I was immediately intrigued when I recently heard a morning talk-show host interviewing two physicians about a new weight loss program. Who doesn’t want to lose those love handles? But the physicians weren’t touting traditional diet and exercise; their program was about resetting your metabolism. The physicians asked, “Do you know many overweight people who work out and diet but don’t really change size or lose weight? How many thin people seem to eat whatever they want, not exercise, and never gain a pound?” What they were saying made sense: the key to weight loss really isn’t only diet and exercise; a major key is resetting your metabolism so that you realize sustained and greater results.

Later that day, I was having a conversation about the lack of user adoption for IT projects across multiple business functions.  The client couldn’t quite understand why people weren’t using the new systems that were deployed on time and under budget.

I asked the question: What is the real desired goal of these projects? On time delivery OR adoption and use of the system with new processes. When I reviewed the Project Management Office (PMO) project plan template for IT project delivery, I quickly noticed, there were no Organizational Change Management (OCM) activities within the plan. They had no way of resetting their metabolism. In essence, they were missing a critical component to ensure lasting change, similar to the ineffective traditional diet and exercise.

They had no way of resetting their metabolism. In essence, they were missing a critical component to ensure lasting change, similar to the ineffective traditional diet and exercise.

Let’s say your organization picks a new top-of-the-line system to improve efficiencies and processes. It’s flashy, digital, and has dashboard and analytics capabilities. It’s the latest trend in your industry, similar to a Fad Diet. Your PMO function pulls together a robust project plan – or exercise plan – incorporating resources, activities, durations, and deadlines, with a lot of time and money invested to deliver the new product. So why does the project fail, and nobody uses the new system? And why, a year or two later when you decide to change the system (or diet) and follow the same blueprint as before, does the project still fail?
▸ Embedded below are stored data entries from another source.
{"compound": "MgLa2Ni3Sb4", "space_group": "P-4m2", "system": "neutral V_Ni (5-fold site), 30-atom cell, chemical potentials of the pure elements", "method": "r2SCAN+rVV10", "remark": "doubtful: it includes the strain energy of another functional's geometry", "E_form [eV]": 0.4}
{"compound": "Zn6S2SeTe3", "space_group": "Cm", "system": "neutral S_i, 36-atom cell, chemical potentials of the pure elements", "method": "DFT-HSE06", "E_form [eV]": 0.8}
Calculated properties

formula; symmetry; case; method; result; measured
C15b MgCu4Sn; -; neutral vacant Cu site, 24-atom cell; r2SCAN meta-GGA; density of states within about 0.4 eV of the Fermi level 0.276 states/eV per atom; -
NiAs-type chromium monotelluride; P63/mmc, #194; -; r2SCAN meta-GGA; "density of states within about 0.4 eV of the Fermi level 0.406 states/eV per atom; spin polarisation near the Fermi level 97.17 %; largest spin moment on one atom 3.856 μB"; ordered moment = 2.45 μB (NiAs type, for Cr)
trigonal FePtNi; P3m1, #156; Ga replacing Pt, 25% Ga; DFT-LDA; "density of states within about 0.4 eV of the Fermi level 0.991 states/eV per atom; spin polarisation near the Fermi level -39.79 %; net spin moment of the cell 13.66 μB; largest spin moment on one atom 2.634 μB"; -
monoclinic HfSnS4; C2/m, #12; -; PBE+D3(BJ); density of states within about 0.4 eV of the Fermi level 0.100 states/eV per atom; -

An IT project plan without OCM activities and tasks throughout, doesn’t manage the behavioral change or mindset shift required for people to successfully adopt a new system, process, or structural change. In other words, it won’t reset the metabolism. A reset metabolism makes the change stick. In order to increase the chances of long term adoption and increased ROI, you must reset behaviors leveraging a robust OCM strategy.

Unfortunately, OCM activities for an IT implementation is often overlooked or reduced to simply a go-live email or just-in-time training. But just as changing your metabolism takes time, so does behavioral change and adoption through effective OCM. Studies show true adoption and efficiency gains from implementing a major enterprise resource planning (ERP) system can average six months. For people to truly reset – or change behaviors – and adopt a new system or way of working, you must incorporate focused OCM activities that are strategic and consistent over time.

Here are three foundational areas of focus that must be achieved to ensure you can benefit from OCM activities used to reset your company’s metabolism during your next IT implementation:

Leadership engagement and ownership are a must

It’s not uncommon for business and IT leaders to have a mentality of “if we build it, they will come”. It’s also proven that many IT programs fail due to a lack of leadership engagement. Leaders at all levels must be visible and engaged, and they must demonstrate the behavioral change they seek from their employees. OCM incorporates strategic, creative, and tactical ways to help leaders engage and communicate with their organizations at appropriate times throughout the tenure of the program. Just like a diet, you need people around you championing your efforts and holding each other accountable.

Dig into the real impacts

One size does not fit all – in pants, and in approaches to IT implementations. To fully understand the levers needed to change behavior, you must dig into the true business impacts, which typically vary by function and role. You have to know the type of change required (People, Process or Technology); who is affected by the change; the criticality and complexity of changes; requirements for change; and the value of change – what happens if change doesn’t occur? Fully understanding this key information will help quantify the magnitude of change and kick start key activities within OCM Strategy and approach such as leadership and stakeholder engagement, change champion identification and network, communications and engagement, curriculum development, and role-based learning.

Adopt an all-in mentality

Behavioral change is hard, but where’s the value in spending millions of dollars on a system that nobody will use? The business must align with IT and commit resources dedicated 100 percent to the project. From an OCM perspective, these resources are the face of the program, your weight-loss and dieting champions. They help define the impacts that enable the OCM team to create the best approach for mitigation. They help spread appropriate messaging through the organization and serve as liaisons to ensure alignment between the project and the business. Because they understand the business, system use cases, technology, and impacts, they become subject matter experts during learning creation and delivery, and once the project ends, they become the go-to resources for knowledge and sustainability. Commit those resources early and support their participation for greater gains down the road.

By focusing on resetting your “metabolism,” you can achieve better IT project delivery results.

Just as changing your metabolism takes times, so does behavioral change and adoption through effective OCM.